The European Commission will sweep its offices for electronic listening devices and other security breaches, a spokeswoman said Monday.
Asked at a news conference in Tanzania about the latest leaks involving Snowden, Obama said he needed more information on the specific programs cited in the Der Spiegel report, but made clear such spying was commonplace.
"I guarantee you that in European capitals, there are people who are interested in, if not what I had for breakfast, at least what my talking points might be should I end up meeting with their leaders," Obama said. "That is how intelligence services operate."
Meanwhile, Russian President Vladimir Putin opened the door on Monday to Snowden possibly staying in Russia. The admitted NSA leaker has been in the international transit lounge of the Moscow airport seeking asylum in Ecuador.
Snowden "must stop his work aimed at harming our American partners" if he wants to stay in Russia, Putin said. Previously, Putin had said Snowden should depart the airport for his final destination, wherever it might be.
Conflicting reports emerged Monday that Snowden was seeking asylum in Russia.
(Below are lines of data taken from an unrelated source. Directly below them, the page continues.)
Calculated properties

- MnGeI4 [C2/m]: r2SCAN+U+rVV10 mean Bader basin volume (Mn) 13.7 Å³, mean Bader basin volume (Ge) 18.9 Å³, mean Bader basin volume (I) 44.0 Å³
- Cs2UOI5 [I4mm]: r2SCAN+U mean Bader basin volume (Cs) 43.4 Å³, mean Bader basin volume (U) 20.0 Å³, mean Bader basin volume (O) 21.2 Å³, mean Bader basin volume (I) 53.9 Å³
- Pt6AuAl [P4/mmm]: DFT (r2SCAN) mean Bader basin volume (Pt) 16.9 Å³, mean Bader basin volume (Au) 15.8 Å³, mean Bader basin volume (Al) 4.8 Å³
- Fr2PtSb2 [Cmcm]: r2SCAN+rVV10 mean Bader basin volume (Fr) 44.3 Å³, mean Bader basin volume (Pt) 27.6 Å³, mean Bader basin volume (Sb) 42.0 Å³
- NdNiO2 [P4/mmm]: r2SCAN+U mean Bader basin volume (Nd) 16.0 Å³, mean Bader basin volume (Ni) 12.2 Å³, mean Bader basin volume (O) 11.3 Å³
- RbLi2VS4 [Ama2]: r2SCAN+rVV10 mean Bader basin volume (Rb) 29.8 Å³, mean Bader basin volume (Li) 3.6 Å³, mean Bader basin volume (V) 9.6 Å³, mean Bader basin volume (S) 37.5 Å³
- C12H18N2S4 [P21/c]: r2SCAN+rVV10 mean Bader basin volume (C) 8.8 Å³, mean Bader basin volume (H) 6.3 Å³, mean Bader basin volume (N) 15.3 Å³, mean Bader basin volume (S) 25.9 Å³
- BaPt3AuGa [P-6m2]: DFT (r2SCAN) mean Bader basin volume (Ba) 23.7 Å³, mean Bader basin volume (Pt) 21.3 Å³, mean Bader basin volume (Au) 18.9 Å³, mean Bader basin volume (Ga) 13.1 Å³
- TaWNi6 [Pmm2]: DFT (r2SCAN) mean Bader basin volume (Ta) 12.4 Å³, mean Bader basin volume (W) 13.6 Å³, mean Bader basin volume (Ni) 11.4 Å³
- V3OF11 [P1]: r2SCAN+U+rVV10 mean Bader basin volume (V) 6.6 Å³, mean Bader basin volume (O) 13.2 Å³, mean Bader basin volume (F) 13.3 Å³
- Hf2NbSn [P4/mmm]: DFT (r2SCAN) mean Bader basin volume (Hf) 17.5 Å³, mean Bader basin volume (Nb) 21.4 Å³, mean Bader basin volume (Sn) 26.6 Å³
- Ni3Pt2 [P-1]: DFT (r2SCAN) mean Bader basin volume (Ni) 10.4 Å³, mean Bader basin volume (Pt) 16.2 Å³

| Formula | Symmetry | Functional | Calculated VBM–CBM gap [eV] |
|---|---|---|---|
| NaLi7O8 | Imm2 | DFT (PBEsol) | 3.03 |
DFT results

| Crystal | Space group | Case | lab value | Functional | Remark | Theoretical energy gap [eV] |
|---|---|---|---|---|---|---|
| rhombohedral antimony telluride | R-3m, no. 166 | - | band gap = 0.3 eV (tetradymite, 298 K) | r2SCAN+D3(BJ) | - | 0.29 |
| PbS | Amm2 | +0.5% biaxial strain in the (001) plane | unstrained PbS (Fm-3m): band gap = 0.41 eV (direct) | HSE | - | 0.74 |
| Zr$_{2}$Te | Cmcm, no. 63 | under biaxial strain of +3% in the (010) plane, other dimensions fixed | - | HSE | - | 0.00 |
| Sn4HgSe5 | I4/m | - | - | HSE | - | 0.00 |
| PbSnCdSe$_{3}$ | Imm2, no. 44 | - | - | LDA | - | 0.00 |
| phosphorus | Pa-3, no. 205 | P = 3 GPa | P (black phosphorus (orthorhombic), Cmce) at ambient pressure: band gap = 0.33 eV (4.4 K, scanning tunneling spectroscopy) | HSE06+D3(BJ) | - | 0.00 |
| silver thioarsenate | Pmn2$_{1}$, no. 31 | strained +4.5% in shear between [100] and [010] | - | HSE | - | 1.70 |
| indium(III) telluride | Cmc2$_{1}$, no. 36 | (001) in-plane biaxial strain of +0.5% | unstrained In2Te3 (high-temperature, sphalerite, F-43m): band gap = 1.04 eV (298 K) | rev-vdW-DF2 | - | 0.00 |
| Hf$_{6}$Co$_{4}$Si$_{3}$Ge$_{3}$ | Amm2, no. 38 | - | - | HSE | - | 0.00 |
| Cd$_{5}$OTe$_{4}$ | I-4m2, no. 119 | - | - | rSCAN | - | 0.79 |
| ramsdellite-type titanium dioxide | - | ε_[010] = -1.5%, uniaxial | unstrained TiO2 (phase not stated): band gap = 3.2 eV (pure) | DD-r2SCANH | - | 4.57 |
| Mg$_{6}$S$_{5}$Te | R3, no. 146 | - | - | B3LYP | - | 4.12 |
| Pb2HfZrO6 | Fm-3m | - | - | WC | - | 2.33 |
| TiRhCoCd | F-43m | - | - | r2SCAN+SOC | - | 0.00 |
| Ca$_{3}$MgZn$_{2}$N$_{2}$As$_{2}$ | Pm, no. 6 | - | - | HSE | - | 1.18 |
| lanthanum fluoride | P6$_{3}$/mmc, no. 194 | ε_[0001] = -1%, uniaxial | unstrained LaF3 (P-3c1): band gap = 9.7 eV | vdW-DF3-opt2 | - | 6.19 |
| Mg2CuAlSe4 | I-42m | - | - | DD-r2SCANH | - | 3.09 |
| CdGa$_{4}$O$_{7}$ | C2/c, no. 15 | - | - | HSE | - | 3.77 |
| Ga$_{2}$Al$_{3}$AsSb$_{4}$ | Cm, no. 8 | - | - | HSE | - | 1.13 |
| Zr5In2Cd | I4/mmm | - | - | GGA-PBEsol | - | 0.00 |
| Na4TeO5 | I4 | +1% biaxial strain in the (110) plane | - | HSE | - | 3.55 |
| Pb$_{2}$ZnS$_{2}$Se | Cmc2$_{1}$, no. 36 | (001) in-plane biaxial strain of -0.5% | - | HSE | - | 1.58 |
| Zr4TiTaN6 | Amm2 | -2% biaxial strain in the (100) plane | - | PBEsol+DMFT | - | 0.00 |
| SiSb$_{4}$Se$_{7}$ | P-3m1, no. 164 | - | - | HSE | doubtful | 0.36 |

{"compound": "TiO", "space_group": "P-62m, hexagonal", "method": "r2SCAN meta-GGA", "phonon-limited resistivity at 300 K along the best direction [μΩ cm]": 23.90}
{"compound": "ZnTi3O", "space_group": "Cmcm, orthorhombic", "method": "DFT (PBEsol)", "phonon-limited resistivity at 300 K along the best direction [μΩ cm]": 25.07, "ratio of the highest to the lowest resistivity by direction": 4.09, "phonon-limited resistivity at 77 K by Ziman's formula [μΩ cm]": 5.28, "rise of the phonon-limited resistivity with temperature at 300 K [% per K]": 0.396, "Drude lifetime of the electrons at 300 K [fs]": 9.6, "plasma energy in PBEsol [eV]": 3.25}
{"compound": "Mg2BaGe2", "space_group": "I4/mmm, tetragonal", "method": "r2SCAN meta-GGA", "phonon-limited resistivity at 300 K along the best direction [μΩ cm]": 60.31}
{"compound": "Sc3CO2", "space_group": "Immm, orthorhombic", "method": "DFT (PBEsol)", "phonon-limited resistivity at 300 K along the best direction [μΩ cm]": 10.90, "ratio of the highest to the lowest resistivity by direction": 1.25, "phonon-limited resistivity at 77 K by Ziman's formula [μΩ cm]": 0.39, "rise of the phonon-limited resistivity with temperature at 300 K [% per K]": 0.502, "Drude lifetime of the electrons at 300 K [fs]": 16.7, "plasma energy in PBEsol [eV]": 4.88}
{"compound": "Nb2C", "space_group": "Pnma, orthorhombic", "method": "DFT (PBEsol)", "phonon-limited resistivity at 300 K along the best direction [μΩ cm]": 33.08, "ratio of the highest to the lowest resistivity by direction": 1.52, "phonon-limited resistivity at 77 K by Ziman's formula [μΩ cm]": 4.30, "rise of the phonon-limited resistivity with temperature at 300 K [% per K]": 0.413, "Drude lifetime of the electrons at 300 K [fs]": 26.2, "plasma energy in PBEsol [eV]": 2.16}
{"compound": "ZnZr2C", "space_group": "Cmcm, orthorhombic", "method": "r2SCAN meta-GGA", "phonon-limited resistivity at 300 K along the best direction [μΩ cm]": 25.74}
{"compound": "α-Al3Y", "method": "DFT (PBEsol)", "phonon-limited resistivity at 300 K along the best direction [μΩ cm]": 11.85, "ratio of the highest to the lowest resistivity by direction": 2.06, "phonon-limited resistivity at 77 K by Ziman's formula [μΩ cm]": 2.12, "rise of the phonon-limited resistivity with temperature at 300 K [% per K]": 0.387, "Drude lifetime of the electrons at 300 K [fs]": 14.1, "plasma energy in PBEsol [eV]": 4.38}
{"compound": "ZnNd3O", "space_group": "Cmcm, orthorhombic", "method": "r2SCAN meta-GGA", "phonon-limited resistivity at 300 K along the best direction [μΩ cm]": 83.73}
{"compound": "YCBr", "space_group": "C2/m", "method": "r2SCAN meta-GGA", "phonon-limited resistivity at 300 K along the best direction [μΩ cm]": 34.89}
{"compound": "TlPd5P", "space_group": "P4/mmm, tetragonal", "method": "r2SCAN meta-GGA", "phonon-limited resistivity at 300 K along the best direction [μΩ cm]": 10.25}
{"compound": "La5B2N6", "space_group": "C2/m, monoclinic", "method": "r2SCAN meta-GGA", "phonon-limited resistivity at 300 K along the best direction [μΩ cm]": 27.71}
{"compound": "Sc5S7", "space_group": "C2/m, monoclinic", "method": "r2SCAN meta-GGA", "phonon-limited resistivity at 300 K along the best direction [μΩ cm]": 37.20}
{"compound": "In2Zr5C3", "space_group": "R-3m, rhombohedral", "method": "r2SCAN meta-GGA", "phonon-limited resistivity at 300 K along the best direction [μΩ cm]": 13.28}
{"compound": "Rh2Tb2Ge", "space_group": "C2/c, monoclinic", "method": "r2SCAN meta-GGA", "phonon-limited resistivity at 300 K along the best direction [μΩ cm]": 65.49}
{"compound": "AlTi4BN2", "space_group": "P63/mmc, hexagonal", "method": "r2SCAN meta-GGA", "phonon-limited resistivity at 300 K along the best direction [μΩ cm]": 27.00}
{"compound": "MgSc3O", "space_group": "Pm-3m, cubic", "method": "DFT (PBEsol)", "phonon-limited resistivity at 300 K along the best direction [μΩ cm]": 24.22, "ratio of the highest to the lowest resistivity by direction": 1.00, "phonon-limited resistivity at 77 K by Ziman's formula [μΩ cm]": 2.18, "rise of the phonon-limited resistivity with temperature at 300 K [% per K]": 0.402, "Drude lifetime of the electrons at 300 K [fs]": 24.8, "plasma energy in PBEsol [eV]": 2.86}
{"compound": "Sc2SnP", "space_group": "R-3m", "method": "DFT (PBEsol)", "phonon-limited resistivity at 300 K along the best direction [μΩ cm]": 26.25, "ratio of the highest to the lowest resistivity by direction": 2.29, "phonon-limited resistivity at 77 K by Ziman's formula [μΩ cm]": 6.74, "rise of the phonon-limited resistivity with temperature at 300 K [% per K]": 0.350, "Drude lifetime of the electrons at 300 K [fs]": 11.1, "plasma energy in PBEsol [eV]": 3.70}
{"compound": "C15 Ni2La", "space_group": "Fd-3m, cubic", "method": "DFT (PBEsol)", "phonon-limited resistivity at 300 K along the best direction [μΩ cm]": 29.83, "ratio of the highest to the lowest resistivity by direction": 1.00, "phonon-limited resistivity at 77 K by Ziman's formula [μΩ cm]": 5.92, "rise of the phonon-limited resistivity with temperature at 300 K [% per K]": 0.348, "Drude lifetime of the electrons at 300 K [fs]": 12.0, "plasma energy in PBEsol [eV]": 3.69}
{"compound": "OsNiO4", "space_group": "Cmmm, orthorhombic", "method": "DFT (PBEsol)", "phonon-limited resistivity at 300 K along the best direction [μΩ cm]": 30.71, "mean spin polarisation of a current that phonons alone scatter [%]": -7, "size of the mean spin polarisation of a current that phonons alone scatter [%]": 7, "largest spin polarisation along any direction of a current that phonons alone scatter [%]": 65}
{"compound": "MoGeSi", "space_group": "P4/nmm, tetragonal", "method": "r2SCAN meta-GGA", "phonon-limited resistivity at 300 K along the best direction [μΩ cm]": 11.98}
{"compound": "Al2MoTi3", "space_group": "P-3m1, trigonal", "method": "DFT (PBEsol)", "phonon-limited resistivity at 300 K along the best direction [μΩ cm]": 59.23, "ratio of the highest to the lowest resistivity by direction": 1.11, "phonon-limited resistivity at 77 K by Ziman's formula [μΩ cm]": 7.46, "rise of the phonon-limited resistivity with temperature at 300 K [% per K]": 0.381, "Drude lifetime of the electrons at 300 K [fs]": 31.3, "plasma energy in PBEsol [eV]": 1.60}
{"compound": "CuAsSe", "space_group": "Pmn21", "method": "r2SCAN meta-GGA", "phonon-limited resistivity at 300 K along the best direction [μΩ cm]": 28.95}
{"compound": "Al2NbTiGe2", "space_group": "Amm2, orthorhombic", "system": "spin-orbit: if heavy", "method": "r2SCAN meta-GGA", "phonon-limited resistivity at 300 K along the best direction [μΩ cm]": 19.29, "ratio of the highest to the lowest resistivity by direction": 2.77, "phonon-limited resistivity at 77 K by Ziman's formula in r2SCAN, with any correction for spin-orbit coupling [μΩ cm]": 3.71, "rise of the phonon-limited resistivity with temperature at 300 K in r2SCAN, with any correction for spin-orbit coupling [% per K]": 0.383, "Drude lifetime of the electrons at 300 K in r2SCAN, with any correction for spin-orbit coupling [fs]": 14.6, "plasma energy in r2SCAN, with any correction for spin-orbit coupling [eV]": 3.34}
{"compound": "InPd2Dy2", "space_group": "P4/mbm, tetragonal", "method": "r2SCAN meta-GGA", "phonon-limited resistivity at 300 K along the best direction [μΩ cm]": 28.89}
{"compound": "Co3Mn2Si", "space_group": "P-3m1, trigonal", "method": "DFT (PBEsol)", "phonon-limited resistivity at 300 K along the best direction [μΩ cm]": 10.03, "mean spin polarisation of a current that phonons alone scatter [%]": 100, "size of the mean spin polarisation of a current that phonons alone scatter [%]": 100, "largest spin polarisation along any direction of a current that phonons alone scatter [%]": 100}
{"compound": "TiN", "method": "DFT (PBEsol)", "phonon-limited resistivity at 300 K along the best direction [μΩ cm]": 13.69, "ratio of the highest to the lowest resistivity by direction": 1.00, "phonon-limited resistivity at 77 K by Ziman's formula [μΩ cm]": 0.84, "rise of the phonon-limited resistivity with temperature at 300 K [% per K]": 0.447, "Drude lifetime of the electrons at 300 K [fs]": 5.7, "plasma energy in PBEsol [eV]": 7.92, "experimental value": "plasma energy = 7 eV"}
{"compound": "NiCoMg", "space_group": "Cmcm, orthorhombic", "method": "DFT (PBEsol)", "phonon-limited resistivity at 300 K along the best direction [μΩ cm]": 11.77, "mean spin polarisation of a current that phonons alone scatter [%]": 67, "size of the mean spin polarisation of a current that phonons alone scatter [%]": 67, "largest spin polarisation along any direction of a current that phonons alone scatter [%]": 81}
{"compound": "In4AsSe3", "space_group": "I4/mmm, tetragonal", "method": "r2SCAN meta-GGA", "phonon-limited resistivity at 300 K along the best direction [μΩ cm]": 24.57}
{"compound": "NdGeSi", "space_group": "Imma", "method": "r2SCAN meta-GGA", "phonon-limited resistivity at 300 K along the best direction [μΩ cm]": 17.54}
{"compound": "Mo2As3", "space_group": "C2/m", "method": "r2SCAN meta-GGA", "phonon-limited resistivity at 300 K along the best direction [μΩ cm]": 82.94}
{"compound": "Hf5LuSi4", "space_group": "Amm2, orthorhombic", "method": "r2SCAN meta-GGA", "phonon-limited resistivity at 300 K along the best direction [μΩ cm]": 47.82, "ratio of the highest to the lowest resistivity by direction": 1.14, "phonon-limited resistivity at 77 K by Ziman's formula in r2SCAN [μΩ cm]": 8.90, "rise of the phonon-limited resistivity with temperature at 300 K in r2SCAN [% per K]": 0.364, "Drude lifetime of the electrons at 300 K in r2SCAN [fs]": 9.4, "plasma energy in r2SCAN [eV]": 3.17}
{"compound": "In3Se2", "space_group": "R-3m", "method": "DFT (PBEsol)", "phonon-limited resistivity at 300 K along the best direction [μΩ cm]": 33.53, "ratio of the highest to the lowest resistivity by direction": 1.11, "phonon-limited resistivity at 77 K by Ziman's formula [μΩ cm]": 7.23, "rise of the phonon-limited resistivity with temperature at 300 K [% per K]": 0.344, "Drude lifetime of the electrons at 300 K [fs]": 9.4, "plasma energy in PBEsol [eV]": 3.89}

State Department spokesman Patrick Ventrell was unable to provide clarity to reporters.
"We don't have information one way or another" about an asylum request for Russia, Ventrell said, later adding that Snowden "appears to still be in Russia and our position is the same that he should be expelled and returned home here to the U.S."
Obama said Monday that Snowden had traveled to Russia without a valid passport or legal papers, and he hoped that Moscow would handle the case as it would any other travel-related matter.
The president confirmed that the United States and Russia have had "high-level" discussions about Snowden, after an earlier report from Russia that the two nations' top law enforcement officials were working together to resolve the situation.
The new bugging controversy follows earlier European discontent over revelations of U.S. surveillance of overseas e-mails related to terrorism, as well as the collection of phone records as a database for further court-approved investigation.
Obama sought to distinguish between what he portrayed as normal intelligence-gathering and the specific anti-terrorism programs disclosed by Snowden's earlier leaks to The Guardian newspaper in London and the Washington Post.
In the end, he said, U.S. and European allies "work so closely together that there is almost no information that is not shared between our various countries."
Hollande, however, said bugging of EU offices went beyond the anti-terrorism programs previously revealed and must stop immediately before negotiations can go forward.
"We know that there are systems which have to control notably for the threat against terrorism, but I do not think that this is in our embassies or in the EU that this risks exist," he said.
Der Spiegel reported the allegations Sunday, citing information from secret documents obtained by Snowden and "in part seen" by the news magazine.
In Brussels, Der Spiegel says, the agency targeted the Justus Lipsius Building, which houses the European Council and the EU Council of Ministers, the union's main decision-making and legislative body.
And in Washington, the magazine report claims, the NSA installed bugs in the European Union's building and infiltrated its computer network.
To Michael Hayden, a former director of the NSA and CIA, the report reflected the reality of international spying.
"Any European who wants to go out and rend their garments with regard to international espionage should look first and find out what their governments are doing," he told CBS on Sunday.
Obama declined to comment in-depth on the Der Spiegel article, saying his staff needs to analyze the report to figure out which, if any, U.S. surveillance programs it involved.
"When we have an answer we will make sure to provide all the information that our allies want in what exactly the allegations have been," he said.